Among global environmental issues, the sustainable use of the seas is of paramount importance. About 2.4 billion people, 40 percent of the planet’s population, live within 100 km of the ocean, and it can easily be argued that everyone relies on the ocean in some way, whether for sustenance, shipping or employment.

These observations were further emphasized at an open webinar on Dec. 2 to launch the policy recommendations by the High Level Panel for a Sustainable Ocean Economy, hosted in Tokyo. This 14-country panel of heads of states and governments includes ocean states like Japan and Norway and small island countries like Palau and Fiji.
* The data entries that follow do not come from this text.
Relaxed structures from a DFT study of the etch step *Zn + *OH + HF(g) → *Zn-F + H2O(g) (HF turning OH into H2O) on hydroxylated wurtzite ZnO(0001), with 5.6 bridging OH per nm²

They can include metastable forms and reference structures, such as a clean host or a free molecule. Learned potentials proposed many of the starting structures, and made any amorphous part.

A slab (FH11O53Zn48), relaxed in r2SCAN+rVV10 with the first 54 atoms held:
113
Lattice="11.174 0 0 -5.587 9.677 0 0 0 27.5" pbc="T T F"
H 0.863 1.576 6
H 6.45 1.576 6
H 0.863 4.802 6
H 6.45 4.801 6
H 0.863 8.027 6
H 6.45 8.027 6
O 0.86 1.577 6.964
O 6.447 1.577 6.964
O 3.672 3.197 6.997
O 9.259 3.197 6.997
O 0.86 4.803 6.964
O 6.447 4.803 6.964
O -1.915 6.423 6.997
O 3.672 6.423 6.997
O 0.86 8.028 6.964
O 6.447 8.029 6.964
O -1.915 9.648 6.997
O 3.672 9.649 6.997
Zn 4.475 1.585 7.592
Zn 10.062 1.585 7.592
Zn 1.898 3.19 7.625
Zn 7.486 3.19 7.625
Zn -1.112 4.81 7.592
Zn 4.475 4.81 7.592
Zn -3.689 6.416 7.625
Zn 1.899 6.416 7.625
Zn -1.112 8.036 7.592
Zn 4.475 8.036 7.592
Zn -3.689 9.642 7.625
Zn 1.898 9.642 7.625
O 4.606 1.587 9.586
O 10.193 1.587 9.586
O 1.751 3.179 9.559
O 7.339 3.179 9.559
O -0.981 4.812 9.586
O 4.606 4.812 9.586
O 1.752 6.405 9.559
O 7.339 6.405 9.559
O -0.981 8.038 9.586
O 4.606 8.038 9.586
O -3.836 9.63 9.559
O 1.751 9.63 9.559
Zn 3.638 3.2 10.166
Zn 9.225 3.2 10.166
Zn -1.949 6.425 10.166
Zn 3.638 6.425 10.166
Zn -1.949 9.651 10.166
Zn 3.638 9.651 10.166
Zn 0.864 1.565 10.272
Zn 6.451 1.565 10.272
Zn 0.864 4.791 10.272
Zn 6.451 4.79 10.272
Zn 0.864 8.016 10.272
Zn 6.451 8.016 10.272
O 3.566 3.185 12.127
O -1.997 6.428 12.141
O 3.605 6.412 12.13
O -1.981 9.63 12.11
O 3.616 9.665 12.14
O 0.914 1.572 12.23
O 6.449 1.551 12.209
O 9.184 3.175 12.167
O 0.893 4.824 12.235
O 6.426 4.817 12.224
O 6.471 7.987 12.211
O 0.876 8.062 12.23
Zn 4.533 1.574 12.711
Zn 10.203 1.559 12.731
Zn -1.019 4.827 12.656
Zn 4.569 8.03 12.685
Zn 4.519 4.777 12.758
Zn -1.033 8.047 12.754
Zn 7.291 3.185 12.855
Zn 1.8 6.464 12.902
Zn -3.78 9.595 12.897
Zn 1.782 3.198 12.98
Zn 7.369 6.396 12.972
Zn 1.805 9.659 12.959
O 4.533 1.562 14.616
O -1.04 4.775 14.62
O 4.55 8.042 14.609
O -0.894 1.639 14.713
O 4.427 4.725 14.687
O -1.055 8.036 14.685
O 7.314 3.183 14.849
O -3.765 9.464 14.839
O 7.481 0.039 14.946
Zn 9.191 3.163 14.911
O 1.823 6.555 14.906
O 1.687 3.277 14.979
O 7.398 6.32 14.969
Zn -1.864 6.406 15.347
Zn 3.733 6.424 15.303
Zn 9.39 0.001 15.351
Zn 0.764 4.955 15.388
Zn 3.69 0.014 15.47
Zn 3.633 3.064 15.51
Zn 6.296 7.964 15.545
Zn 0.722 8.123 15.546
Zn 0.958 1.428 15.581
Zn 6.263 1.578 15.564
Zn 6.208 4.762 15.585
O 5.397 3.173 16.726
O -0.26 6.236 16.692
O 5.289 6.436 16.692
O -0.164 9.604 16.712
O 5.373 9.675 16.701
F 2.69 1.531 16.756
H -0.339 6.128 17.643
H 5.168 6.456 17.645
H 10.9 0.003 17.66
H 5.29 3.121 17.679
H -0.275 9.621 17.666

A slab (FH11O53Zn48), relaxed in r2SCAN+rVV10 with the first 54 atoms held:
113
Lattice="11.174 0 0 -5.587 9.677 0 0 0 27.5" pbc="T T F"
H 0.863 1.576 6
H 6.45 1.576 6
H 0.863 4.802 6
H 6.45 4.801 6
H 0.863 8.027 6
H 6.45 8.027 6
O 0.86 1.577 6.964
O 6.447 1.577 6.964
O 3.672 3.197 6.997
O 9.259 3.197 6.997
O 0.86 4.803 6.964
O 6.447 4.803 6.964
O -1.915 6.423 6.997
O 3.672 6.423 6.997
O 0.86 8.028 6.964
O 6.447 8.029 6.964
O -1.915 9.648 6.997
O 3.672 9.649 6.997
Zn 4.475 1.585 7.592
Zn 10.062 1.585 7.592
Zn 1.898 3.19 7.625
Zn 7.486 3.19 7.625
Zn -1.112 4.81 7.592
Zn 4.475 4.81 7.592
Zn -3.689 6.416 7.625
Zn 1.899 6.416 7.625
Zn -1.112 8.036 7.592
Zn 4.475 8.036 7.592
Zn -3.689 9.642 7.625
Zn 1.898 9.642 7.625
O 4.606 1.587 9.586
O 10.193 1.587 9.586
O 1.751 3.179 9.559
O 7.339 3.179 9.559
O -0.981 4.812 9.586
O 4.606 4.812 9.586
O 1.752 6.405 9.559
O 7.339 6.405 9.559
O -0.981 8.038 9.586
O 4.606 8.038 9.586
O -3.836 9.63 9.559
O 1.751 9.63 9.559
Zn 3.638 3.2 10.166
Zn 9.225 3.2 10.166
Zn -1.949 6.425 10.166
Zn 3.638 6.425 10.166
Zn -1.949 9.651 10.166
Zn 3.638 9.651 10.166
Zn 0.864 1.565 10.272
Zn 6.451 1.565 10.272
Zn 0.864 4.791 10.272
Zn 6.451 4.79 10.272
Zn 0.864 8.016 10.272
Zn 6.451 8.016 10.272
O 3.601 3.175 12.118
O 9.216 3.207 12.127
O 3.605 6.384 12.131
O -1.99 6.458 12.147
O 3.579 9.649 12.149
O -2.009 9.653 12.124
O 0.866 1.588 12.201
O 6.501 1.577 12.24
O 0.885 4.791 12.214
O 6.465 4.815 12.229
O 6.437 7.981 12.208
O 0.872 8.031 12.267
Zn 4.57 1.578 12.685
Zn 10.154 1.582 12.737
Zn -1.02 4.836 12.693
Zn 4.558 4.766 12.747
Zn 4.539 8.019 12.698
Zn -1.049 8.07 12.757
Zn 1.798 3.174 12.939
Zn 7.407 3.224 12.894
Zn 1.798 6.385 12.903
Zn -3.861 9.624 12.854
Zn 7.374 6.415 12.973
Zn 1.787 9.64 12.974
O 4.639 1.511 14.609
O -1.022 4.909 14.624
O 4.445 7.992 14.625
O 10.148 1.585 14.664
O 4.527 4.67 14.678
O -1.079 8.197 14.724
O -3.957 9.556 14.789
O 1.813 3.181 14.889
O 7.491 3.279 14.883
O 1.818 6.353 14.908
O 7.403 6.42 14.974
O 1.758 9.639 15.083
Zn 3.482 0.098 15.249
Zn -1.777 3.245 15.307
Zn 3.732 6.322 15.305
Zn 6.404 1.716 15.383
Zn -1.86 6.502 15.358
Zn 0.744 7.929 15.412
Zn 3.745 9.651 15.356
Zn 3.699 3.023 15.481
Zn 0.736 4.749 15.511
Zn 6.29 4.797 15.58
Zn 6.215 8.002 15.551
Zn 0.797 1.551 15.671
F 2.846 1.39 16.715
O 5.488 3.068 16.695
O -0.235 3.269 16.695
O 5.291 6.368 16.692
O -0.257 6.605 16.707
O 5.303 9.609 16.718
H 5.383 2.923 17.639
H -0.347 3.359 17.645
H 5.172 6.366 17.645
H -0.358 6.727 17.654
H 5.211 9.581 17.674

A slab (FH11O53Zn48), relaxed in r2SCAN+rVV10 with the first 54 atoms held:
113
Lattice="11.174 0 0 -5.587 9.677 0 0 0 27.5" pbc="T T F"
H 0.863 1.576 6
H 6.45 1.576 6
H 0.863 4.802 6
H 6.45 4.802 6
H 0.863 8.027 6
H 6.45 8.027 6
O 0.86 1.577 6.964
O 6.447 1.577 6.964
O 3.672 3.197 6.997
O 9.259 3.197 6.997
O 0.86 4.803 6.964
O 6.447 4.803 6.964
O -1.915 6.423 6.997
O 3.672 6.423 6.997
O 0.86 8.028 6.964
O 6.447 8.029 6.964
O -1.915 9.648 6.997
O 3.672 9.648 6.997
Zn 4.475 1.585 7.592
Zn 10.062 1.585 7.592
Zn 1.898 3.19 7.626
Zn 7.486 3.19 7.626
Zn -1.112 4.81 7.592
Zn 4.475 4.81 7.592
Zn -3.688 6.416 7.626
Zn 1.898 6.416 7.626
Zn -1.112 8.036 7.592
Zn 4.475 8.036 7.592
Zn -3.688 9.642 7.626
Zn 1.898 9.642 7.626
O 4.606 1.587 9.586
O 10.193 1.587 9.586
O 1.752 3.179 9.559
O 7.339 3.179 9.559
O -0.981 4.812 9.586
O 4.606 4.812 9.586
O 1.752 6.405 9.559
O 7.339 6.405 9.559
O -0.981 8.038 9.586
O 4.606 8.038 9.586
O -3.836 9.63 9.559
O 1.752 9.63 9.559
Zn 3.638 3.2 10.166
Zn 9.225 3.2 10.166
Zn -1.949 6.425 10.166
Zn 3.638 6.425 10.166
Zn -1.949 9.651 10.166
Zn 3.638 9.651 10.166
Zn 0.864 1.565 10.272
Zn 6.451 1.565 10.272
Zn 0.864 4.791 10.272
Zn 6.451 4.79 10.272
Zn 0.864 8.016 10.272
Zn 6.451 8.016 10.272
O 3.582 3.194 12.125
O 9.175 3.196 12.127
O -2.005 6.417 12.125
O 3.587 6.416 12.127
O -2.01 9.644 12.124
O 3.575 9.645 12.132
O 0.882 1.575 12.23
O 6.478 1.573 12.233
O 0.888 4.797 12.228
O 6.474 4.804 12.228
O 0.892 8.026 12.233
O 6.469 8.025 12.23
Zn 4.556 1.581 12.664
Zn 10.141 1.58 12.682
Zn -1.027 4.809 12.682
Zn 4.559 4.804 12.683
Zn -1.03 8.031 12.663
Zn 4.553 8.033 12.682
Zn 1.782 3.185 12.958
Zn 7.372 3.194 12.95
Zn 1.786 6.407 12.952
Zn 7.369 6.416 12.959
Zn -3.815 9.638 12.953
Zn 1.778 9.638 12.971
O 4.532 1.573 14.589
O 10.109 1.58 14.609
O -1.044 4.822 14.609
O 4.543 4.791 14.61
O -1.055 8.038 14.587
O 4.521 8.032 14.609
O 1.804 3.178 14.963
O 7.396 3.206 14.953
O 1.807 6.397 14.955
O 7.389 6.424 14.963
O -3.803 9.639 14.959
O 1.776 9.64 15.003
Zn 3.718 3.18 15.315
Zn 9.309 3.206 15.309
Zn -1.87 6.432 15.314
Zn 3.721 6.406 15.311
Zn -1.884 9.644 15.267
Zn 3.707 9.644 15.326
Zn 6.26 1.591 15.539
Zn 0.671 8.014 15.543
Zn 0.671 1.576 15.57
Zn 0.687 4.8 15.568
Zn 6.274 4.805 15.567
Zn 6.257 8.029 15.57
O 5.296 3.134 16.682
O -0.297 3.215 16.691
O 5.287 6.403 16.692
O -0.292 6.484 16.684
F -0.388 9.643 16.698
O 5.272 9.647 16.699
H 5.169 3.017 17.627
H -0.425 3.237 17.643
H 5.16 6.394 17.644
H -0.423 6.615 17.627
H 5.15 9.651 17.652

A slab (FH11O53Zn48), relaxed in r2SCAN+rVV10 with the first 54 atoms held:
113
Lattice="11.174 0 0 -5.587 9.677 0 0 0 27.5" pbc="T T F"
H 0.86 1.58 6
H 6.45 1.58 6
H 0.86 4.8 6
H 6.45 4.8 6
H 0.86 8.03 6
H 6.45 8.03 6
O 0.86 1.58 6.96
O 6.45 1.58 6.96
O 3.67 3.2 7
O 9.26 3.2 7
O 0.86 4.8 6.96
O 6.45 4.8 6.96
O -1.92 6.42 7
O 3.67 6.42 7
O 0.86 8.03 6.96
O 6.45 8.03 6.96
O -1.92 9.65 7
O 3.67 9.65 7
Zn 4.48 1.58 7.59
Zn 10.06 1.58 7.59
Zn 1.9 3.19 7.63
Zn 7.49 3.19 7.63
Zn -1.11 4.81 7.59
Zn 4.48 4.81 7.59
Zn -3.69 6.42 7.63
Zn 1.9 6.42 7.63
Zn -1.11 8.04 7.59
Zn 4.48 8.04 7.59
Zn -3.69 9.64 7.63
Zn 1.9 9.64 7.63
O 4.61 1.59 9.59
O 10.19 1.59 9.59
O 1.75 3.18 9.56
O 7.34 3.18 9.56
O -0.98 4.81 9.59
O 4.61 4.81 9.59
O 1.75 6.4 9.56
O 7.34 6.4 9.56
O -0.98 8.04 9.59
O 4.61 8.04 9.59
O -3.84 9.63 9.56
O 1.75 9.63 9.56
Zn 3.64 3.2 10.17
Zn 9.22 3.2 10.17
Zn -1.95 6.43 10.17
Zn 3.64 6.43 10.17
Zn -1.95 9.65 10.17
Zn 3.64 9.65 10.17
Zn 0.86 1.56 10.27
Zn 6.45 1.56 10.27
Zn 0.86 4.79 10.27
Zn 6.45 4.79 10.27
Zn 0.86 8.02 10.27
Zn 6.45 8.02 10.27
O 3.576 3.192 12.135
O 9.164 3.192 12.128
O -2.004 6.42 12.128
O 3.588 6.422 12.129
O -2 9.641 12.129
O 3.582 9.642 12.127
O 0.891 1.574 12.232
O 6.47 1.573 12.229
O 0.892 4.8 12.233
O 6.47 4.802 12.229
O 0.888 8.031 12.227
O 6.476 8.023 12.228
Zn 4.555 1.58 12.684
Zn 10.144 1.579 12.665
Zn -1.029 4.806 12.664
Zn 4.555 4.805 12.683
Zn -1.027 8.029 12.685
Zn 4.562 8.035 12.685
Zn 1.777 3.187 12.969
Zn 7.358 3.188 12.953
Zn 1.785 6.421 12.951
Zn 7.369 6.41 12.96
Zn -3.802 9.632 12.954
Zn 1.782 9.642 12.961
O 4.523 1.577 14.611
O 10.119 1.583 14.59
O -1.054 4.797 14.589
O 4.523 4.804 14.61
O -1.044 8.015 14.611
O 4.544 8.044 14.611
O 1.778 3.19 15.001
O 7.373 3.19 14.959
O 1.809 6.433 14.954
O 7.39 6.406 14.964
O -3.779 9.624 14.957
O 1.803 9.651 14.966
Zn 3.708 3.19 15.323
Zn 9.292 3.191 15.265
Zn -1.869 6.404 15.316
Zn 3.722 6.429 15.31
Zn -1.865 9.629 15.312
Zn 3.717 9.654 15.318
Zn 0.673 1.564 15.543
Zn 0.674 4.817 15.54
Zn 6.258 1.58 15.572
Zn 6.259 4.802 15.571
Zn 0.687 8.031 15.571
Zn 6.275 8.026 15.571
O 10.882 0.024 16.686
F -0.384 3.189 16.697
O 5.276 3.189 16.699
O -0.29 6.357 16.683
O 5.289 6.433 16.693
O -0.3 9.622 16.694
H 10.754 0.146 17.63
H -0.418 6.238 17.628
H 5.162 6.449 17.645
H -0.427 9.605 17.646
H 5.156 3.188 17.652

A slab (FH11O53Zn48), relaxed in r2SCAN+rVV10 with the first 54 atoms held:
113
Lattice="11.174 0 0 -5.587 9.677 0 0 0 27.5" pbc="T T F"
H 0.863 1.576 6
H 6.45 1.576 6
H 0.863 4.802 6
H 6.45 4.801 6
H 0.863 8.027 6
H 6.45 8.027 6
O 0.86 1.577 6.964
O 6.447 1.577 6.964
O 3.672 3.197 6.997
O 9.259 3.197 6.997
O 0.86 4.803 6.964
O 6.447 4.803 6.964
O -1.915 6.423 6.997
O 3.672 6.423 6.997
O 0.86 8.028 6.964
O 6.447 8.029 6.964
O -1.915 9.648 6.997
O 3.672 9.649 6.997
Zn 4.475 1.585 7.592
Zn 10.062 1.585 7.592
Zn 1.898 3.19 7.625
Zn 7.486 3.19 7.625
Zn -1.112 4.81 7.592
Zn 4.475 4.81 7.592
Zn -3.689 6.416 7.625
Zn 1.899 6.416 7.625
Zn -1.112 8.036 7.592
Zn 4.475 8.036 7.592
Zn -3.689 9.642 7.625
Zn 1.898 9.642 7.625
O 4.606 1.587 9.586
O 10.193 1.587 9.586
O 1.751 3.179 9.559
O 7.339 3.179 9.559
O -0.981 4.812 9.586
O 4.606 4.812 9.586
O 1.752 6.405 9.559
O 7.339 6.405 9.559
O -0.981 8.038 9.586
O 4.606 8.038 9.586
O -3.836 9.63 9.559
O 1.751 9.63 9.559
Zn 3.638 3.2 10.166
Zn 9.225 3.2 10.166
Zn -1.949 6.425 10.166
Zn 3.638 6.425 10.166
Zn -1.949 9.651 10.166
Zn 3.638 9.651 10.166
Zn 0.864 1.565 10.272
Zn 6.451 1.565 10.272
Zn 0.864 4.791 10.272
Zn 6.451 4.79 10.272
Zn 0.864 8.016 10.272
Zn 6.451 8.016 10.272
O 3.607 3.207 12.11
O 9.204 3.172 12.139
O -1.983 6.426 12.13
O 3.59 6.408 12.141
O -2.021 9.651 12.127
O 0.914 1.578 12.23
O 6.45 1.598 12.208
O 0.884 4.84 12.21
O 6.464 4.765 12.231
O 0.84 8.009 12.225
O 6.479 8.003 12.235
O 3.596 9.662 12.166
Zn 4.533 1.586 12.711
Zn 10.203 1.601 12.73
Zn -1.019 4.809 12.685
Zn 4.567 8.009 12.655
Zn 4.554 4.79 12.756
Zn -1.067 8.06 12.758
Zn 1.807 3.233 12.897
Zn 7.386 6.364 12.904
Zn 1.706 9.641 12.854
Zn 7.393 3.167 12.957
Zn 1.783 6.43 12.973
Zn -3.805 9.629 12.979
O 4.534 1.594 14.616
O -1.037 4.791 14.609
O 4.546 8.06 14.617
O 10.281 1.517 14.712
O 4.534 4.799 14.687
O -1.16 8.107 14.687
O 1.824 3.367 14.839
O 1.728 9.646 14.849
O 7.484 3.112 14.943
O 7.408 6.276 14.908
Zn 3.604 9.672 14.912
O 1.813 6.51 14.97
O -3.9 9.554 14.978
Zn -1.855 6.409 15.303
Zn -1.781 3.155 15.351
Zn 3.726 6.429 15.352
Zn 6.348 7.877 15.389
Zn 3.634 0.092 15.51
Zn 3.691 3.142 15.471
Zn 6.312 4.701 15.539
Zn 0.71 4.868 15.546
Zn 6.265 1.574 15.564
Zn 0.959 1.726 15.578
Zn 0.621 8.069 15.586
O -0.213 3.157 16.7
O 5.427 3.228 16.71
O -0.297 6.395 16.692
O 5.32 6.608 16.696
O -0.188 9.657 16.727
F 2.692 1.623 16.755
H -0.416 6.375 17.645
H 5.234 6.729 17.645
H 5.289 0.034 17.679
H -0.272 3.151 17.659
H 5.319 3.22 17.665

Small island countries whose economies and ways of life depend almost entirely on the ocean are the most vulnerable to rising ocean temperatures, depletion of fish stocks and continued accumulation of marine plastic. Because the global economy is linked by, for instance, the Pacific Ocean and is promoted through organizations such as APEC, the negative economic and environmental impacts that these countries face will ripple outward, affecting other countries as well.

Problems and solutions

Fish stocks continue to be depleted as the global population rises. On Dec. 4, Japan approved a law that reinforces measures to eliminate fish caught by illegal, unreported and unregulated fishing from its seafood market. As Japan is the world’s second-largest consumer of seafood, individuals, retailers and the government must all be vigilant to ensure their seafood is from sustainable sources.

Furthermore, marine biodiversity is dwindling due to unsustainable ocean use and plastic pollution. To combat this, the panel supported a global target of protecting 30 percent of the ocean by 2030, and Japan is aligned to pursue this goal. Japan strives to promote its Osaka Blue Ocean Vision goal of adding no plastic to the ocean by 2050, unveiled at the Group of 20 summit in 2019. Globally, 7.5 percent of the world’s ocean lay within marine protected areas as of August 2020, according to the United Nations’ Global Biodiversity Outlook report. The marine protected areas under Japan’s jurisdiction was 8.3 percent. With the designation of an additional four seabed areas, such as those around the Ogasawara Islands, as marine protected areas in December last year, Japan’s marine protected areas have now increased to 13.3 percent.

To address ocean sustainability issues, the panel set policy recommendations and targets. Prime Minister Yoshihide Suga underpinned at the webinar Japan’s goal of becoming a carbon-neutral country by 2050 in large part by generating more offshore wind power. Atsushi Sunami, president of the Sasakawa Peace Foundation, sees this as an important policy direction though consensus-building, yet the pursuit of co-benefits with fishermen and local stakeholders remains a challenge to be tackled.

The panel has emphasized that to realize these goals, the responsibility of taking care of the ocean lies upon everyone’s shoulders: Governments can pass laws to protect marine areas, punish illegal fishing and push for green shipping, but consumers and businesses must also act on the issues. In particular, it is vital now for individuals to reconsider consumption of single-use plastics as well as investment patterns and to raise awareness about how everyday choices are connected to sustainable outcomes.

Japan’s potential leading role

According to Masanori Kobayashi, a senior research fellow at the Sasakawa Peace Foundation’s Ocean Policy Institute, Japan is uniquely poised to play a leading role toward ocean sustainability. While all nations’ economies depend more or less on the health of the ocean, not all countries have strong cultural connections to it. The culture of Japanese who live in places dubbed satoumi — coastal areas where humans have lived in harmony with the sea for hundreds of generations — consider the ocean and the people who make their livelihoods from it as non-separable entities. The combination of Japan’s heritage as an island nation and its development of innovative technologies is what places Japan in a perfect position to grasp the importance of ocean sustainability from both economic and cultural perspectives. Given this, Japan is expected to be in the vanguard of the international push toward sustainable ocean use.

In her remarks at the panel’s webinar, Palau’s ambassador to the U.N., Ngedikes Olai Uludong, highlighted the panel’s campaign Give It 100%: “In short, we need to give the ocean 100 percent care because 100 percent of us depend on the ocean.”